Posted: Saturday, November 26, 2005
By: Ray Tate



"Uglyhead"

Writer: Grant Morrison
Artist: Doug Mankhe, John Kalisz(c)
Publisher: DC

I am not accusing Grant Morrison of plagiarism. I am certain that he thought of this book and the conceptual spin to Mary Shelly’s Prometheus all by himself, but Seven Soldiers of Victory: Frankenstein unwittingly borrows too readily from a recognizable source to fully recommend.

The similarities between the plot of Grant Morrison's Frankenstein to "Earshot" an episode of Buffy the Vampire Slayer that was infamously banned from American airwaves during the Columbine shooting incident are too blatant to ignore. In "Earshot" Buffy gains the ability to read the minds of all around her. In Frankenstein an outcast gains the same ability through the Sheeda. In "Earshot" Buffy overhears the thoughts of an alienated outcast who intends to randomly kill his classmates. In Frankenstein the outcast intends to do the same.

Frankenstein in another way resembles Buffy the Vampire Slayer, but since this scene occurs at the finale, I feel that it's only fair to keep that information close to the vest. If you are a Buffy the Vampire Slayer fan the scene will stand out. If you are not then none of these caveats will matter to you.

Morrison otherwise concocts an interesting mix. He merges the everlasting Frankenstein's Monster from Schelly's novel with the Jack Pearce/Boris Karlof creation and throws in the heroism of Hanna-Barbera's Frankenstein Jr. to establish a new noble timbre for the creature. DC published The Spawn of Frankenstein as a back-up feature in The Phantom Stranger, but the creature that calls himself Frankenstein differs strongly from the teenage, longhaired hippie version of Frankenstein's Monster.

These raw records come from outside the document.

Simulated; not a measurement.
{"material": "amorphous Ge₁₀Se₅₇S₃₃", "nominal_atomic_percent": {"Ge": 10.0, "S": 33.0, "Se": 57.0}, "how_its_cells_were_made": "A learned potential (a NEP) cooled 6 melts of about 100 atoms (starting temperature 1200 K) at 0.7 K/ps, under 0.3 GPa, and another, PET-MAD, annealed them. VASP, in r²SCAN+rVV10 without spin, then relaxed each glass's atoms and volume at 0 K. The melts were cooled under a load, which was chosen to bring six trial glasses near their measured densities. So fast a quench leaves more disorder than a real glass has, and the composition may really crystallise or unmix.", "cells": 6, "density": {"method": "The volume that VASP's r²SCAN+rVV10 gave after the learned potential's quench.", "known_error": "It was about 4% under the measured density in 32 chalcogenide glasses and films.", "g_per_cm3": 3.55}, "thermal_conductivity": {"method": "Calculated by the harmonic theory of Allen and Feldman, in r²SCAN+rVV10 without spin, by our plane-wave PAW DFT code. That relaxed each cell's atoms again at its volume, to 0.003 eV/Å, and found its force constants by perturbation theory, at 300 eV and Γ. They were interpolated to 4×4×4 wavevectors, with the long-ranged forces of the Born charges. A mode's diffusivity sums its couplings to the others by the heat flux, and we gave that sum's delta function a Gaussian's standard deviation of 0.43 to 0.45 meV, which is four spacings of the lower half of the modes. The modes have Bose–Einstein statistics, and the structure is frozen at every temperature. Anharmonicity, the long free paths of sound waves, any electrons' heat and a film's interfaces are left out.", "known_error": "It usually reads low, and it failed its check on changes. For about 35 chalcogenide glasses and films at room temperature, it gave a median of about 0.75 of the measured value, and 0.6 to 1.15 for eight in ten. Most bulk selenides read about 0.7, as did Ge₂Sb₂Te₅, the best-measured film, while one laboratory's films and two Te-rich glasses mostly read high. It followed the changes among bulk Ge–Ga–Se glasses, but among like tellurides it did worse than assuming none. Other temperatures are unchecked, and many such glasses soften or crystallise below 600 K.", "numerical_tests": "In tests on about ten chalcogenide cells, another k-point moved the value at 300 K by up to 4%, and the recommended 500 eV by about 1% at most. Leaving out the Born charges' forces lowered it by 2 to 6%. VASP's force constants, with our own sum, gave 7% more in one cell. Twice the atoms moved GeSe₂'s by −1 ± 3%.", "cautions": ["Some of these results are doubtful; see the notes after them."], "at_300_k_w_per_m_k": 0.127, "its_standard_error_over_the_cells": 0.001, "by_cell_at_300_k_w_per_m_k": {"1": 0.125, "2": 0.127, "3": 0.132, "4": 0.126, "5": 0.126, "6": 0.127}, "thermal_diffusivity_at_300_k_mm2_per_s": 0.0976, "by_temperature_w_per_m_k": {"100 K": 0.118, "150 K": 0.123, "200 K": 0.125, "250 K": 0.126, "300 K": 0.127, "400 K": 0.128, "500 K": 0.128, "600 K": 0.128}, "notes_on_the_results": {"cautions": ["In cells 2 and 3, some interpolated modes away from Γ are imaginary, and are left out."]}}, "minimum_thermal_conductivity": {"method": "Cahill and Pohl's formula, for comparison, with the speeds of sound from Voigt's averages of VASP's r²SCAN+rVV10 elastic constants. For those a learned potential proposed how the ions follow a strain.", "known_error": "It reads high. For about 35 chalcogenides, the value at 300 K was a median 1.3 times the measured one, and 1.1 to 2.1 for eight in ten. Such cells' Young's moduli average about 14% under the measured ones, so the speeds are probably a little low.", "longitudinal_and_transverse_speeds_km_per_s": [2.16, 1.16], "at_300_k_w_per_m_k": 0.26, "at_high_temperature_w_per_m_k": 0.26}, "thermodynamics": {"method": "Our harmonic sums over the same r²SCAN+rVV10 modes of our DFT code, at constant volume.", "known_error": "They weren't checked against measurements. They leave out anharmonicity, expansion, the glass transition and the configurational entropy.", "heat_capacity_j_per_g_k": {"100 K": 0.251, "150 K": 0.306, "200 K": 0.337, "250 K": 0.355, "300 K": 0.366, "400 K": 0.379, "500 K": 0.385, "600 K": 0.388}, "vibrational_entropy_at_300_k_j_per_k_and_mole_of_atoms": 39.3, "zero_point_energy_mev_per_atom": 31.9}, "vibrations": {"method": "Our sums over the same harmonic r²SCAN+rVV10 modes and Allen–Feldman diffusivities of our DFT code, with the cells pooled. A participation ratio is 1 where all atoms share a mode's energy equally.", "known_error": "They weren't checked against measurements. In four cells of various glasses, VASP's wavenumbers agreed within about 5 cm⁻¹ (root mean square). So small a cell describes the lowest band poorly, and overstates a localised mode's participation ratio.", "columns": ["per cent of the modes", "their mean diffusivity in mm²/s", "per cent of the conductivity at 300 K", "their mean participation ratio at Γ", "per cent of the infrared intensity at Γ, by the Born charges of every cell"], "by_wavenumber_per_cm": {"0 to 50": [18.1, 0.272, 54.6, 0.42, 1.0], "50 to 100": [20.9, 0.135, 31.0, 0.39, 3.8], "100 to 150": [15.2, 0.062, 10.2, 0.28, 6.7], "150 to 200": [8.1, 0.017, 1.4, 0.1, 5.7], "200 to 250": [8.9, 0.008, 0.7, 0.07, 8.9], "250 to 300": [9.4, 0.009, 0.8, 0.06, 17.9], "300 to 350": [5.7, 0.007, 0.4, 0.05, 16.3], "350 to 400": [10.0, 0.01, 0.9, 0.05, 33.7], "400 to 450": [2.1, 0.001, 0.0, 0.03, 4.9], "450 to 500": [1.2, 0.001, 0.0, 0.02, 0.8], "500 to 550": [0.3, 0.002, 0.0, 0.03, 0.3], "550 to 600": [0.1, 0.0, 0.0, 0.02, 0.1]}}, "dielectric_response": {"method": "Perturbation theory in r²SCAN+rVV10 by our DFT code, on one shifted k-point, with the ions' part from the harmonic modes at Γ. One soft mode can dominate that part in a cell, so these are medians over every cell.", "known_error": "These weren't checked against measurements, and defect levels in a quenched cell's gap can inflate them. In 99 chalcogenide cells the electronic constant was a median 6% above that of a method in VASP, and the static one 9%.", "electronic_dielectric_constant": 6.05, "static_dielectric_constant": 7.2, "mean_born_charges_e": {"Ge": 2.43, "S": -0.56, "Se": -0.1}}, "run_times": ["r²SCAN+rVV10 relaxation, perturbation theory with a field and Allen–Feldman sums in our DFT code, 6 runs (100 atoms): 810 to 1,027 s each on 16 vCPUs (AMD EPYC)."]}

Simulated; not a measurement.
{"formula": "SrCu2Se2", "space_group": "P-3m1", "property": "relaxed structure and formation energy", "method": {"name": "r²SCAN", "program": "dft", "known_error": "On compounds other than oxides and halides in our tests, it missed measured formation enthalpies by 0.06 eV per atom and volumes by 1.6% on average. Its competing phases and elements may have used any of our builds. Put on one zero, their energies agreed within 0.13 meV per atom in nine of ten, but about one magnetic run in fifty ended in another state."}, "notes": ["A learned potential took the relaxation's first steps, and DFT finished it. No distortion of lower symmetry was looked for, except any that an order of spins or orbitals brings, so the crystal may be unstable against one.", "The hull is built from a list of measured and predicted phases of these elements, in the same method. Most of those were relaxed by a learned potential and then loosely by DFT, which in a few left the potential's cell as it was.", "In our tests the cohesive energies of 22 transition metals missed by 0.4 eV per atom on average, and a compound carries its elements' errors in proportion.", "The formation energy is relative to fcc Sr (ferromagnetic in r²SCAN, unlike the real metal; the moments lower that metal by about 8 meV per Sr atom), fcc Cu and trigonal Se.", "r²SCAN puts Cu's and Ag's filled d levels too high, so such a compound's gap is typically 0.6 to 1.1 eV too narrow, and can close."], "caution": "Some of these results are doubtful; see the notes after them.", "values": {"formation_energy_eV_per_atom": -0.979, "energy_above_hull_meV_per_atom": 68, "cohesive_energy_eV_per_atom": 3.91, "band_gap_eV": 0.95, "gap_is_direct": true, "least_direct_gap_eV": 0.95, "density_g_per_cm3": 5.88, "volume_Å3_per_atom": 21.04, "magnetic_order": "none", "dimensions_of_bonding": 3, "is_polar": false, "nearest_neighbours_Å": {"Cu–Se": 2.5, "Sr–Se": 3.07}, "neighbours": {"Sr": "6 Se at 3.07 Å [SrSe₆ octahedron, angles 85 to 95°]", "Cu": "4 Se (3 at 2.50 and 1 at 2.51 Å) and 3 Cu at 3.01 Å [CuSe₄ tetrahedron, angles 106 to 113°]", "Se": "4 Cu (3 at 2.50 and 1 at 2.51 Å) and 3 Sr at 3.07 Å"}, "shortest_distances_of_other_pairs_Å": {"Sr–Cu": 3.54}, "lowest_mixture_of_other_formulas": [{"formula": "Cu3Se2", "space_group": "P-42_1m", "share_of_atoms": 0.5, "formation_energy_eV_per_atom": -0.191, "structure_is_from": "the Materials Project"}, {"formula": "SrSe", "space_group": "Fm-3m", "share_of_atoms": 0.4, "formation_energy_eV_per_atom": -2.376, "structure_is_from": "the Materials Project"}, {"formula": "Cu", "share_of_atoms": 0.1}], "energy_above_that_mixture_meV_per_atom": 68}, "structure": {"cell": {"a": 4.16, "c": 7.018}, "sites": [["Sr", "1a", 0, 0, 0], ["Cu", "2d", "1/3", "2/3", 0.3707], ["Se", "2d", "1/3", "2/3", 0.7281]], "relaxed_in": "r²SCAN", "before_relaxation": {"source": "a calculated one from the Alexandria database", "space_group": "P-3m1", "cell": {"a": 4.195, "c": 7.048}, "sites": [["Sr", "1a", 0, 0, 0], ["Cu", "2d", "1/3", "2/3", 0.3685], ["Se", "2d", "1/3", "2/3", 0.7283]]}}, "notes_on_the_results": {"notes": ["In a separate calculation of its elastic constants at 0 K, a strain lowered the structure's energy, so it came out mechanically unstable. These values are for it undistorted.", "Through its 6 Se, Sr shares edges with 6 Sr and 6 Cu, and corners with 12 Cu. Through its 4 Se, Cu shares edges with 3 Sr and 3 Cu, and corners with 6 Sr and 6 Cu (Cu–Se–Cu 113°).", "Another structure of this formula, one built by analogy in space group Pnma, lies 32 meV per atom below the crystal. That structure has a formation energy of −1.011 eV per atom and 20.4 Å³ per atom, and is listed with 20 atoms in its primitive cell. On its own mesh of k-points, that structure's gap is 0.8 eV in r²SCAN (a full calculation, which looks between those k-points, may find it up to 1 eV narrower, or closed).", "No moments survive from a start with parallel spins.", "The band gap is direct, at Γ."]}, "run_times": {"relaxation_and_ground_state": ["The learned potential PET-MAD, first guess at the structure, which DFT may not use (5 atoms): 9 s on 4 vCPUs (AMD EPYC).", "r²SCAN single point, 3 runs (5 atoms): from 10 s (144 k-points, spin-polarised) to 11 s (576 k-points) on 4 vCPUs (AMD EPYC), summing to 31 s.", "r²SCAN relaxation (5 atoms, 196 k-points, 6 steps): 12 s on 4 vCPUs (AMD EPYC).", "r²SCAN single point with band energies, 2 runs (5 atoms, 243 k-points): 6 s (bands at 4 k-points) and 12 s (bands at 173 k-points) on 4 vCPUs (AMD EPYC).", "Together these used 4.7 vCPU-minutes."]}}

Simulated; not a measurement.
{"formula": "Ti9GaAl2", "space_group": "P4/mmm", "property": "optical response and colour of a metal", "method": {"name": "r²SCAN", "program": "dft", "known_error": "In our tests on 21 metals, its reflectance near 633 nm missed the measured one by 4 percentage points in the median, but by 19 to 28 in copper, TiN and AuAl₂, and in an earlier test by 38 in VN."}, "notes": ["The spectrum is that of independent particles, without local fields or spin–orbit coupling. The free electrons' damping isn't calculated, but taken as 0.1 eV. The transitions between bands are smeared by 0.1 eV, and their lifetimes, which would smooth peaks and dips, are left out.", "A reflectance is a flat surface's at normal incidence, and the colour is that of its mirror reflection in daylight. They and ε are means over polarisations. The film is free-standing and has that mean ε, and the sunlight is AM1.5G. The sphere is far smaller than the wavelength, and a value for a range is a mean over photon energy.", "These are the figures of the magnetic order that is given, and can change much with that order. The plasma energy and colour can be far off if the moments are false.", "The lowest plasmon is taken as the first energy at which ε₁ rises through zero with an ε₂ under 2, or under 5 if that zero is sharp. The strongest peak of energy loss can lie far higher. Over 8 eV ε₁ often grazes zero, so the plasmon can be many eV wide, and another zero could have counted. Its energy hasn't been tested against measurement."], "caution": "The crystal's structure or ground state is in some doubt; see the notes after the results.", "structure": {"cell": {"a": 4.039, "c": 12.081}, "sites": [["Ti", "1a", 0, 0, 0], ["Ti", "2e", 0, 0.5, 0.5], ["Ti", "2g", 0, 0, 0.3316], ["Ti", "4i", 0, 0.5, 0.1652], ["Ga", "1c", 0.5, 0.5, 0], ["Al", "2h", 0.5, 0.5, 0.3328]], "relaxed_in": "r²SCAN", "starting_structure": "a calculated one from the Alexandria database"}, "values": {"unscreened_plasma_energy_of_free_electrons_eV": 2.73, "least_unscreened_plasma_energy_over_polarisations_eV": 2.57, "polarisation_of_plasmon_and_onset": "none, as they are those of the mean ε", "lowest_plasmon_eV": 16.47, "interband_onset_eV": null, "reflectance_percent": {"450 nm": 54, "550 nm": 56, "633 nm": 57, "650 nm": 56}, "permittivity_at_633_nm": {"ε1": -0.45, "ε2": 24}, "interband_ε2": {"0.5 eV": 83, "0.75 eV": 70, "1 eV": 49, "1.25 eV": 35, "1.5 eV": 24, "2 eV": 23, "3 eV": 15, "5 eV": 8.3}, "plasmonic_quality_−ε1/ε2_at_633_nm": 0.02, "colour_CIELAB": {"L*": 80, "a*": -2, "b*": 2, "C*": 2}, "sunlight_absorbed_by_an_opaque_piece_percent": 39, "daylight_through_a_10_nm_film_percent": 20, "width_of_hyperbolic_range_eV": 0.0, "absorption_of_a_small_sphere_in_water_um2_per_um3": {"400 to 700 nm": 14, "700 to 1350 nm": 4.9}, "mean_interband_ε2_from_800_to_2500_nm": 50}, "ground_state": {"method": "r²SCAN", "program": "dft", "energy_above_hull_meV_per_atom": 24, "magnetic_order": "antiferromagnetic", "kind_of_order_is_decided_in_this_method": false}, "notes_on_the_results": {"notes": ["The free electrons' plasma energy is 2.73 eV (2.8 across c and 2.6 along c). The mean ε₁ first rises through zero at 0.42 eV, but with an ε₂ of 97 that is too damped to count as a plasmon. The lowest zero that is sharp, or has little loss, is the plasmon at 16.47 eV.", "Up to 8 eV, the mean ε₂ of the transitions between bands has local peaks of 8.4 at 5.4 eV and 7.4 at 6.4 eV. It is already over 1 at 0.3 eV, the lowest energy that is looked at, so no onset is given. A clear window, in which it stays under 1 just above the plasmon, is looked for only where the plasmon lies under 5 eV.", "At 633 nm, by axis, ε is −0.76 + 24i across c and 0.16 + 23i along c.", "Between 0.5 and 5 eV, a small sphere of it in water absorbs with its most prominent peak at 4.60 eV, where its cross-section for each volume is 68 μm² per μm³ and ε is −1.5 + 6.4i. The sphere's plasmon needs ε₁ near −3.5 and a small ε₂.", "From 0.63 eV to 0.73 eV, ε₁ is negative for one polarisation and positive for another, and that is the widest of several such stretches. But to count as hyperbolic it has to be larger in size than ε₂ in both, and no such range is 0.05 eV wide. Within that stretch it comes nearest at 0.68 eV, where ε is 3.1 + 74i across c and −3.9 + 82i along c.", "The remaining notes are on the crystal's structure and ground state.", "The magnetic order is undecided, since the lowest states are too close to rank with confidence. DFT often gives a metal weak moments that the real one lacks, so this one's may not be real."]}, "run_times": {"this_property": ["r²SCAN single point with independent-particle optics (12 atoms, 432 k-points, 169 bands, k·p interpolation between the k-points, spin-polarised): 2.3 min on 16 vCPUs (AMD EPYC)."]}}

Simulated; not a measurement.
{"formula": "Sc2ZrRh", "space_group": "Imm2", "property": "optical response and colour of a metal", "method": {"name": "r²SCAN", "program": "dft", "known_error": "In our tests on 21 metals, its reflectance near 633 nm missed the measured one by 4 percentage points in the median, but by 19 to 28 in copper, TiN and AuAl₂, and in an earlier test by 38 in VN."}, "notes": ["The spectrum is that of independent particles, without local fields or spin–orbit coupling. The free electrons' damping isn't calculated, but taken as 0.1 eV. The transitions between bands are smeared by 0.1 eV, and their lifetimes, which would smooth peaks and dips, are left out.", "A reflectance is a flat surface's at normal incidence, and the colour is that of its mirror reflection in daylight. They and ε are means over polarisations. The film is free-standing and has that mean ε, and the sunlight is AM1.5G. The sphere is far smaller than the wavelength, and a value for a range is a mean over photon energy.", "The lowest plasmon is taken as the first energy at which ε₁ rises through zero with an ε₂ under 2, or under 5 if that zero is sharp. The strongest peak of energy loss can lie far higher. Over 8 eV ε₁ often grazes zero, so the plasmon can be many eV wide, and another zero could have counted. Its energy hasn't been tested against measurement."], "structure": {"cell": {"a": 3.393, "b": 4.881, "c": 9.838}, "sites": [["Sc", "2a", 0, 0, 0], ["Sc", "2b", 0, 0.5, 0.2087], ["Zr", "2a", 0, 0, 0.4196], ["Rh", "2b", 0, 0.5, 0.7114]], "relaxed_in": "r²SCAN", "starting_structure": "a calculated one from the Alexandria database"}, "values": {"unscreened_plasma_energy_of_free_electrons_eV": 3.94, "least_unscreened_plasma_energy_over_polarisations_eV": 3.14, "polarisation_of_plasmon_and_onset": "along a", "lowest_plasmon_eV": 13.78, "interband_onset_eV": null, "reflectance_percent": {"450 nm": 47, "550 nm": 53, "633 nm": 54, "650 nm": 55}, "permittivity_at_633_nm": {"ε1": -1.8, "ε2": 18}, "interband_ε2": {"0.5 eV": 64, "0.75 eV": 42, "1 eV": 30, "1.25 eV": 26, "1.5 eV": 23, "2 eV": 18, "3 eV": 12, "5 eV": 9.0}, "plasmonic_quality_−ε1/ε2_at_633_nm": 0.1, "colour_CIELAB": {"L*": 78, "a*": -1, "b*": 6, "C*": 6}, "sunlight_absorbed_by_an_opaque_piece_percent": 42, "daylight_through_a_10_nm_film_percent": 26, "width_of_hyperbolic_range_eV": 0.0, "absorption_of_a_small_sphere_in_water_um2_per_um3": {"400 to 700 nm": 18, "700 to 1350 nm": 5.6}, "mean_interband_ε2_from_800_to_2500_nm": 35}, "ground_state": {"method": "r²SCAN", "program": "dft", "energy_above_hull_meV_per_atom": 58, "magnetic_order": "none"}, "notes_on_the_results": {"notes": ["The free electrons' plasma energy is 3.94 eV (4.9 along a, 3.1 along b and 3.5 along c). The plasmon is given for light polarised along a, where the crystal conducts best. That polarisation's ε₁ first rises through zero at 1.87 eV, but with an ε₂ of 15 that is too damped to count as a plasmon. The lowest zero that is sharp, or has little loss, is the plasmon at 13.78 eV.", "For light polarised along a, the ε₂ of the transitions between bands is already over 1 at 0.3 eV, the lowest energy that is looked at, so no onset is given. A clear window, in which it stays under 1 just above the plasmon, is looked for only where the plasmon lies under 5 eV.", "At 633 nm, by axis, ε is 0.66 + 15i along a, −5.2 + 15i along b and −0.71 + 25i along c. Depending on the polarisation, it reflects 48% along a, 57% along b and 57% along c, a contrast of 9 points.", "The absorption of a small sphere of it in water has no strong, clear peak between 0.5 and 5 eV, but rises to 59 μm² per μm³ by 5 eV. The sphere's plasmon needs ε₁ near −3.5 and a small ε₂.", "From 0.86 eV to 2.26 eV, ε₁ is negative for one polarisation and positive for another, and that is the widest of several such stretches. But to count as hyperbolic it has to be larger in size than ε₂ in both, and no such range is 0.05 eV wide. Within that stretch it comes nearest at 1.52 eV, where ε is −7.1 + 17i along a, −7.8 + 28i along b and 8.3 + 25i along c."]}, "run_times": {"this_property": ["r²SCAN single point with independent-particle optics (4 atoms, 960 k-points, 480-point k-mesh for the optics, 71 bands, k·p interpolation between the k-points): 45 s on 4 vCPUs (AMD EPYC)."]}}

The story begins après midi when the entity confronts a villain seen in another Seven Soldiers series. That confrontation leads to a splendid example of compression that explains without words just how Frankenstein manages to be heroically in the right place at the right time and in an environment far removed from whence he first introduced himself to readers.

Although within the plot of Buffy the Vampire Slayer episode, the in-between scenes are well written. Morrison captures the fear and the horror of the outcast's soon to be victims and throws in subtle hints of characterization that would be lost to lesser writers. Morrison furthermore takes a novel approach when making the jock figure--which in Mankhe's hands looks like Whitney from Smallville--actually heroic and not the total sphincter that's suitable for the archetype portrayed in various media.

The true hero of the book is Frankenstein, and he exemplifies Morrison's almost instinctual knowledge about super-heroes. The dialogue he crafts for Frankenstein seems natural and characteristic, and it draws from the power and fury from the speech of heroes past without reiterating those very same words. Mankhe masterfully comports to the character dignity, strength and the eeriness of the original jaundiced creation without duplicating previous monsters from all other media.

If not for Buffy the Vampire Slayer, Frankenstein would have rated higher. There is nothing technically wrong with the story, and all of Morrison's and Mankhe's strengths can be found in each scene. I look forward to the next issue.